Senate Republicans today revived two controversial education reform ideas hours after it appeared House Democrats had buried them for this session.
Measures to assign schools a letter grade based on various performance metrics and to collect data on student suspensions and expulsions are part of an omnibus bill introduced today by the leader of the Senate education committee.
A hearing on Senate Bill 5901 is set for 3:30 p.m. today in the Senate Ways and Means Committee.
Republican Sen. Steve Litzow of Mercer Island, the prime sponsor, said most of the content is drawn from bills which passed the Senate and died when the House did not pass them before a Wednesday deadline for action on non-budget bills.
“I just wanted to make sure we still have a vehicle to keep these policies alive,” he said today.

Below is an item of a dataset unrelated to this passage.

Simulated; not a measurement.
{"formula": "MgZn3Se4", "space_group": "P-43m", "property": "point defect", "of": {"defect": "Zn on Se's site"}, "method": {"name": "DD-RSH-CAM supercell at one k-point, with the atoms relaxed from where r²SCAN left them after a search in PBEsol, and corrected for its size, with r²SCAN's changes of energy in a larger supercell of 96 atoms", "program": "VASP 6.6.1, with our DFT code for the band gap and the permittivities, and pydefect 0.10.1 for the correction", "known_error": "This sort of defect wasn't checked systematically, but donors' levels deeper than 0.1 eV were 0.4 eV from measured ones on average, and anion vacancies' 0.2 eV; those tests had no larger supercell and no relaxation in the hybrid."}, "notes": ["Only the nearest neighbours are listed, so longer bonds may be left out.", "The remaining notes are on the crystal's structure and ground state.", "The gap in r²SCAN is typically 20 to 30% too narrow, by our tests."], "caution": "Some of these results are doubtful; see the notes after them.", "values": {"host_band_gap_eV": 3.34, "stable_charges": [2, 1, 0, -1], "transition_levels": [{"charges": "+2/+1", "above_valence_band_eV": 2.1, "below_conduction_band_eV": 1.23}, {"charges": "+1/0", "above_valence_band_eV": 2.24, "below_conduction_band_eV": 1.1}, {"charges": "0/-1", "above_valence_band_eV": 2.97, "below_conduction_band_eV": 0.37}], "capture_of_a_carrier": {"charge_before": 1, "captures": "hole", "zero_phonon_line_eV": 2.1, "relaxation_energy_eV": 0.69, "mean_phonon_energy_meV": 18, "huang_rhys_factor": 38.4, "classical_barrier_to_nonradiative_capture_eV": 0.71, "emission_peak_if_radiative_eV": 1.41, "emission_width_at_300_K_eV": 0.46}}, "structure": {"cell": {"a": 5.738}, "sites": [["Mg", "1a", 0, 0, 0], ["Zn", "3c", 0, 0.5, 0.5], ["Se", "4e", 0.2562, 0.2562, 0.2562]], "relaxed_in": "r²SCAN", "starting_structure": "an ordered model of a disordered alloy, made by putting other elements into a structure from the Materials Project or the Crystallography Open Database and relaxing it with the learned potential PET-OMat"}, "ground_state": {"method": "r²SCAN", "program": "our DFT code", "energy_above_hull_meV_per_atom": 14, "magnetic_order": "none"}, "notes_on_the_results": {"notes": ["Charges from +2 to −4 were calculated, in a supercell of 48 atoms whose images lie 9.9 Å apart. There, at one mean-value k-point, away from Γ, VASP relaxed 28 defect structures with PBEsol, and then, with r²SCAN, the best at each charge that the defect held. A relaxation stops, often at its first step in the second functional, once it is predicted to gain under 4 meV more in the first or 8 meV in the second, and that gain is counted. One that runs out of steps may have up to 50 meV left. The size correction (after Kumagai and Oba) uses a static permittivity of 8.8.", "VASP then relaxed the perfect cell and seven of the defect's structures in DD-RSH-CAM, on the same lattice. The perfect cell's atoms moved by up to 0.03 Å, which gained 0.05 eV, and the defect's structures were given the same moves beforehand. The valence-band top is the perfect cell's highest level, moved by r²SCAN's step from its k-point to the true top. The gap of 3.34 eV is DD-RSH-CAM's by our DFT code on r²SCAN's structure, less the 0.01 eV by which relaxing narrowed it at the cell's k-point. DD-RSH-CAM's share of exact exchange falls from 100% at short range to 17% at long range, which is the inverse of the crystal's electronic permittivity, and is half way between at 0.4 Å.", "With r²SCAN, VASP also relaxed the states that are stable or nearly so in a larger supercell, of 96 atoms whose images lie 14.1 Å apart, and corrected them likewise. That changed their energies by −0.07 eV at +2, +0.02 eV at +1, +0.13 eV at 0, +0.02 eV at −1 and +0.09 eV at −2. DD-RSH-CAM wasn't run in that cell, and its energies at those charges are given the same changes. A still larger cell might move a level by up to as much again, either way.", "As the Fermi level rises through the gap, the defect's charge goes from +2 to +1, then 0, then −1. (+2/+1) lies 2.10 eV above the valence-band top and 1.23 eV below the conduction-band bottom. (+1/0) lies 2.24 eV above the valence-band top and 1.10 eV below the conduction-band bottom. (0/−1) lies 2.97 eV above the valence-band top and 0.37 eV below the conduction-band bottom.", "Counting from the valence-band top, the study from r²SCAN's energies, in HSE06's gap of 2.6 eV, has (+2/+1) at 1.45 eV; (+1/0) at 1.67 eV; (0/−1) at 2.29 eV. That puts (+2/+1) 1.18 eV, (+1/0) 0.96 eV and (0/−1) 0.35 eV below HSE06's conduction-band bottom.", "At a charge of −1, with one unpaired electron and 65% of the atoms' spin on three Zn, it has 3 Zn at 2.42 to 2.46 Å and 1 Mg at 2.72 Å, where Se had 3 Zn at 2.47 Å and 1 Mg at 2.53 Å, and lies 0.5 Å off the site, and one Zn atom has moved 1.0 Å off its site. At a charge of 0, it has 3 Zn at 2.41 to 2.58 Å, 1 Mg at 2.85 Å and 1 Se at 2.89 Å, where Se had 3 Zn at 2.47 Å and 1 Mg at 2.53 Å, and lies 0.6 Å off the site, and one Zn atom has moved 1.0 Å off its site. At a charge of +1, with one unpaired electron and 66% of the atoms' spin on three Zn, it has 3 Zn at 2.56 to 2.99 Å and 1 Mg at 3.03 Å, where Se had 3 Zn at 2.47 Å and 1 Mg at 2.53 Å, and lies 0.5 Å off the site. At a charge of +2, it has 3 Zn at 2.82 to 2.93 Å, 3 Se at 3.09 to 3.22 Å and 1 Mg at 3.59 Å, where Se had 3 Zn at 2.47 Å and 1 Mg at 2.53 Å, and lies 1.0 Å off the site.", "At a charge of −2 it can rearrange, but the best such structure that was found misses being stable by 0.27 eV where it comes nearest: it has 3 Zn at 2.34 to 2.43 Å and 1 Mg at 2.58 Å, where Se had 3 Zn at 2.47 Å and 1 Mg at 2.53 Å, and lies 0.5 Å off the site, and one Zn atom has moved 0.9 Å off its site.", "The defect's own relaxation in DD-RSH-CAM gained 0.11 eV at +2, 0.12 eV at +1, 0.11 eV at 0, 0.10 eV at −1, 0.15 eV at −2, 0.13 eV at −3 and 0.17 eV at −4.", "At a charge of +1 the defect can capture a hole from the valence-band top, which frees 2.10 eV. The atoms then move, by 8.4 amu^½ Å in mass-weighted distance, and give 0.69 eV to phonons, so the emission peaks at 1.41 eV. Of that relaxation, 0.12 eV is the correction for the cell's size, mostly for the ions' polarisation beyond it. The motion and its forces are only those within the cell. By the forces that set off that motion, the phonons' mean energy is 18 meV, and so the Huang–Rhys factor is 38. That makes the band 0.26 eV wide at half its height in the cold, and 0.46 eV at 300 K. The two states' parabolas cross 0.71 eV up, which is the classical barrier to capture without light. Any error in DD-RSH-CAM's gap passes into these energies. Stiff modes rule the phonons' mean energy, so the Huang–Rhys factor is a lower bound. This hybrid's light wasn't checked against measurement.", "The charge +1 is stable by only 0.07 eV, which is within this method's error, so it may not be stable at all.", "Another form of this crystal is 2 meV per atom lower, so this one may be unstable to a distortion that this supercell can't hold."]}, "run_times": {"this_property": ["Our DFT code, r²SCAN DFPT permittivity and Born charges with their ground state (8 atoms, 5×5×5 k-mesh, further k-points of its own for the field's response): 28 s on 4 vCPUs (AMD EPYC).", "Our DFT code, RPA@r²SCAN dielectric matrix at one q-point with its ground state (8 atoms, 4 k-points, 788 empty bands, 150 eV screening cutoff): 9 s on 16 vCPUs (AMD EPYC).", "Our DFT code, DD-RSH-CAM single point (8 atoms, 54 k-points): 20 s on 16 vCPUs (AMD EPYC).", "Our DFT code, r²SCAN single point (8 atoms, 54 k-points): 3 s on 4 vCPUs (AMD EPYC 9R45).", "Our DFT code, HSE06 single point (8 atoms, 54 k-points): 18 s on 16 vCPUs (AMD EPYC).", "Our DFT code, r²SCAN single point with band energies (8 atoms, 5×5×5 k-mesh, bands at 4 k-points): 8 s on 4 vCPUs (AMD EPYC).", "Our DFT code, r²SCAN DFPT Γ-point phonons, permittivity and Born charges with their ground state (8 atoms, 5×5×5 k-mesh, further k-points of its own for the field's response): 76 s on 4 vCPUs (Intel Xeon 6975P-C).", "pydefect, finite-size charge corrections, 40 runs: 2 to 4 s each on 4 vCPUs, summing to 89 s.", "Its runs, timed or not, include those on the perfect crystal, and the semilocal search for the defect's structures."]}}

precursor's poses on the layer with the learned potential PET-MAD and D3(BJ), 2 runs (263 to 273 atoms): 2,536 to 2,593 s each on 16 vCPUs (AMD EPYC, Intel Xeon).", "search for the precursor's reaction in the layer with the learned potential PET-MAD and D3(BJ), 4 runs (263 to 273 atoms): 4,456 to 7,400 s each on 16 vCPUs (AMD EPYC).", "r²SCAN+rVV10 relaxation of a molecule in the DFT code, with the learned potential PET-MAD choosing the steps (33 atoms): 253 s on 16 vCPUs (AMD EPYC).", "r²SCAN+rVV10 single point of a molecule in the DFT code, with a search for lower electronic states (33 atoms): 33 s on 16 vCPUs (AMD EPYC).", "r²SCAN+rVV10 relaxation, with the learned potential PET-MAD choosing the steps, 5 runs (263 to 273 atoms): 116 to 325 s each on 32 vCPUs (AMD EPYC).", "anneals by molecular dynamics, and relaxations with a learned potential, and not DFT, 2 runs (263 to 273 atoms): 186 to 192 s each on one shared H100.", "r²SCAN+rVV10 single point, with a search for lower electronic states, 5 runs (240 to 273 atoms): 569 to 1,075 s each on 32 vCPUs (AMD EPYC, Intel Xeon).", "r²SCAN+rVV10 relaxation, with the learned potential PET-MAD choosing the steps, 2 runs (230 to 240 atoms): 97 to 151 s each on 16 vCPUs (AMD EPYC).", "r²SCAN+rVV10 held relaxation, with the learned potential PET-MAD choosing the steps, 2 runs (263 to 273 atoms): 421 to 491 s each on 32 vCPUs (AMD EPYC, Intel Xeon).", "rev-vdW-DF2 single point, with a search for lower electronic states, 4 runs (240 to 273 atoms): 240 to 334 s each on 32 vCPUs (AMD EPYC, Intel Xeon).", "optB88-vdW single point, with a search for lower electronic states, 4 runs (240 to 273 atoms): 297 to 448 s each on 32 vCPUs (AMD EPYC, Intel Xeon).", "rev-vdW-DF2 single point of a molecule in the DFT code, with a search for lower electronic states (33 atoms): 31 s on 16 vCPUs (Intel Xeon).", "optB88-vdW single point of a molecule in the DFT code, with a search for lower electronic states (33 atoms): 23 s on 16 vCPUs (AMD EPYC).", "rev-vdW-DF2 single point, with a search for lower electronic states (273 atoms): 238 s on 60 vCPUs (AMD EPYC).", "optB88-vdW single point, with a search for lower electronic states (273 atoms): 252 s on 60 vCPUs (Intel Xeon).", "r²SCAN+rVV10 single point, with a search for lower electronic states (230 atoms): 1,586 s on 16 vCPUs (AMD EPYC).", "rev-vdW-DF2 single point, with a search for lower electronic states (230 atoms): 644 s on 16 vCPUs (AMD EPYC).", "optB88-vdW single point, with a search for lower electronic states (230 atoms): 407 s on 16 vCPUs (AMD EPYC)."]}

For example, Gov. Jay Inslee didn’t like the Senate bill on school grading but is interested in the idea, Litzow said.
“This bill provides a vehicle for the governor, the House and the Senate to get together to make school grading work,” he said, adding he’s not wedded to the details in the bill dropped today.
Earlier this month, Inslee appeared to ping-pong between his comments as a candidate supportiing grading schools on an A-F basis and opposition he expressed as governor to the bill pushed by Senate Republicans.
But the governor sent a letter (attached) to members of the House and Senate education committees laying out his criteria for a “fair, transparent and understandable education accountability system that supports schools in their efforts to improve.”
Other elements of Senate Bill 5901 would eliminate the use of open-ended suspensions and collect data on the number of students suspended and kicked out of school. It also erases several state mandates imposed on local school districts and creates a new legislative committee to study salaries of teachers and staff, and local levies.